How are unrealized stock gains taxed under current federal law and do any proposals target billionaires' paper wealth?
Executive summary
Under current federal law, capital gains are generally taxed only when they are realized — that is, when an asset is sold — so increases in stock value that remain on paper do not trigger income tax . In response to concerns about tax avoidance by the ultra‑wealthy, several federal and state proposals have floated taxing unrealized gains or imposing minimum taxes on very wealthy households’ income that would count unrealized appreciation, most prominently the Biden administration’s and related “billionaire minimum tax” ideas embraced by Vice President Harris [1] [2] [3].
1. How current federal law treats unrealized stock gains
Under the existing federal framework, unrealized appreciation in stocks — gains that exist on paper while the owner holds the asset — is not treated as taxable income; only realized gains on sale become subject to capital gains tax at long‑term rates of 0%, 15% or 20% depending on income . This longstanding rule means taxpayers who refrain from selling do not report or pay tax on increases in market value, and certain transactions like borrowing against securities are not treated as taxable events because loan proceeds are not income .
2. Why unrealized gains matter politically and practically
Critics argue that taxing only realized gains enables the very wealthy to accumulate and spend wealth while triggering little or no taxable income by using loans or other strategies instead of selling appreciated assets, and heirs avoid built‑up taxes through the step‑up in basis at death — arguments drawn from observers and reporting describing how billionaires can live off asset‑backed borrowing without realizing gains [1]. Supporters of change say taxing unrealized gains or counting them for a minimum tax would reach wealth that now escapes annual income taxation and could raise substantial revenue from a tiny slice of taxpayers [1] [4].
3. What federal proposals have been put forward
The Biden administration proposed a “Billionaire Minimum Tax” in its FY2025 budget that would impose a minimum tax rate (reported as 25% in some summaries) on total income for households with more than $100 million in assets and would include unrealized gains in the calculation of that “true income”; Vice President Harris has expressed support for similar ideas and specifically embraced taxing unrealized capital gains for taxpayers above certain wealth thresholds during her campaign [1] [2] [4] [3]. Analysts and advocacy groups characterize these federal ideas as either mark‑to‑market taxation of unrealized gains or as a minimum tax that treats unrealized gains as part of income for ultra‑wealthy filers [5] [3].
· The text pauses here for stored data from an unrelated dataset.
Simulation summary

## CsF4H5I2O6 (P21/c, No. 14)
r²SCAN shifted to the HSE06 gap results
n∞: 1.67
optical permittivity ε_opt: 2.80
589 nm refractive index: 1.70
optical anisotropy Δn in the long-wavelength limit: 0.070
birefringence Δn at 589 nm: 0.078
Abbe no.: 37

## CoF6Li2Ni (R3, No. 146)
r²SCAN+U shifted to the HSE06 gap results
n∞: 1.50
optical permittivity ε_opt: 2.24
589 nm refractive index: 1.51
optical anisotropy Δn in the long-wavelength limit: 0.003
birefringence Δn at 589 nm: 0.003
Abbe no.: 73

## HgMgP4Si2 (I-4, No. 82)
r²SCAN shifted to the HSE06 gap results
n∞: 3.06
optical permittivity ε_opt: 9.39
589 nm refractive index: 3.48
optical anisotropy Δn in the long-wavelength limit: 0.061
birefringence Δn at 589 nm: 0.065
direct absorption edge (α = 1 μm⁻¹): 2.41 eV

## calcium metatantalate (CaTa2O6) (Fm-3m, No. 225)
r²SCAN shifted to the HSE06 gap results
n∞: 2.09
optical permittivity ε_opt: 4.36
589 nm refractive index: 2.15
Abbe no.: 23
direct absorption edge (α = 1 μm⁻¹): 4.36 eV
calculated onset energy in excess of the band gap Eg: 0.76 eV

## Cl4FTa (I-4, No. 82)
r²SCAN+rVV10 shifted to the HSE06 gap results
n∞: 1.88
optical permittivity ε_opt: 3.53
589 nm refractive index: 1.94
optical anisotropy Δn in the long-wavelength limit: 0.158
birefringence Δn at 589 nm: 0.186
Abbe no.: 18

## CaNd2S2F4 (I4/mmm)
r²SCAN shifted to the HSE06 gap results
n∞: 2.10
optical permittivity ε_opt: 4.43
589 nm refractive index: 2.18
optical anisotropy Δn in the long-wavelength limit: 0.146
birefringence Δn at 589 nm: 0.186
direct absorption edge (α = 1 μm⁻¹): 3.12 eV

## Ba2Bi4Ca3 (P21/c, No. 14)
r²SCAN+rVV10 shifted to the HSE06 gap results
n∞: 3.67
optical permittivity ε_opt: 13.5
589 nm refractive index: 3.50
optical anisotropy Δn in the long-wavelength limit: 0.621
birefringence Δn at 589 nm: 0.652
direct absorption edge (α = 1 μm⁻¹): 0.88 eV

## Cl6CsCu (P-1, No. 2)
r²SCAN+rVV10 shifted to the HSE06 gap results
n∞: 2.01
optical permittivity ε_opt: 4.06
589 nm refractive index: 2.05
optical anisotropy Δn in the long-wavelength limit: 0.146
birefringence Δn at 589 nm: 0.759
direct absorption edge (α = 1 μm⁻¹): 1.97 eV

## Rb2TcOCl5 (I4mm)
r²SCAN+rVV10 shifted to the HSE06 gap results
n∞: 1.86
optical permittivity ε_opt: 3.46
589 nm refractive index: 1.93
optical anisotropy Δn in the long-wavelength limit: 0.080
birefringence Δn at 589 nm: 0.105
direct absorption edge (α = 1 μm⁻¹): 2.50 eV

## Br3Cs7O2 (I4/mmm, No. 139)
r²SCAN+rVV10 shifted to the HSE06 gap results
n∞: 1.70
optical permittivity ε_opt: 2.89
589 nm refractive index: 1.75
optical anisotropy Δn in the long-wavelength limit: 0.040
birefringence Δn at 589 nm: 0.074
direct absorption edge (α = 1 μm⁻¹): 3.19 eV

## Cs3Ge2BO7 (C2/c)
r²SCAN shifted to the HSE06 gap results
n∞: 1.68
optical permittivity ε_opt: 2.81
589 nm refractive index: 1.70
optical anisotropy Δn in the long-wavelength limit: 0.006
birefringence Δn at 589 nm: 0.005
Abbe no.: 54

## CeRhSe3 (Pnma, No. 62)
r²SCAN shifted to the HSE06 gap results
n∞: 4.09
optical permittivity ε_opt: 16.7
589 nm refractive index: 3.79
optical anisotropy Δn in the long-wavelength limit: 0.609
birefringence Δn at 589 nm: 0.514
direct absorption edge (α = 1 μm⁻¹): 0.92 eV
First-principles data

BLYP predicts that cubic europium(II,III) sulfide (space group I-43d) has a volume of 24.2 Å³/atom. Experiment gives it a volume of 20.52 Å³/atom (diffraction).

4. State experiments and related initiatives
Outside Washington, states and ballot backers have proposed a range of measures that would tax unrealized wealth directly, including California’s proposed one‑time “Billionaire Tax” on net worth above $1 billion and Illinois proposals contemplating mark‑to‑market taxes on unrealized gains and broad asset bases; those measures raise valuation, liquidity, constitutional and retroactivity questions noted by legal and fiscal analysts [6] [7] [8] [9] [10]. Proposals vary widely — from one‑time levies on net worth to annual mark‑to‑market taxes covering many asset classes — and commentators warn of practical and constitutional hurdles [6] [8] [9].
5. Main arguments for and against taxing unrealized gains
Proponents, including think tanks and the White House, argue taxing unrealized gains would prevent wealthy taxpayers from avoiding income tax through borrowing and would make taxation of wealth fairer and more consistent with how property and retirement accounts are taxed in other contexts [3] [5]. Opponents — including conservative think tanks and business groups reflected in state‑level pushback — warn of complexity, valuation difficulty, incentives to relocate, increased avoidance, and legal challenges to taxing income before realization [2] [8] [11] [12]. Both sides point to real tradeoffs: potential revenue versus administration, liquidity and constitutional concerns [5] [11] [9].
6. Practical reality and unresolved questions
Reporting and policy analysis show the debate is active but unresolved: federal proposals have been discussed and appear in budget submissions and campaigns, while states test diverse approaches, yet major legal, administrative and behavioral questions — how to value private assets annually, what thresholds to set, and whether courts would uphold pre‑realization taxation — remain contested and unsettled in the sources available [1] [8] [9] [7]. The evidence demonstrates intent and multiple models to target “paper wealth,” but does not show a finalized federal shift away from the realized‑gain tax baseline described in current law [4].
7. Bottom line
Today, unrealized stock gains are not taxed at the federal level; policymakers have proposed several mechanisms to target billionaires’ paper wealth — from minimum taxes that count unrealized appreciation to state wealth levies — but those proposals face technical, legal and political headwinds and have not yet replaced the core legal principle that gains are taxed when realized, according to the reporting and analysis available [1] [6] [3].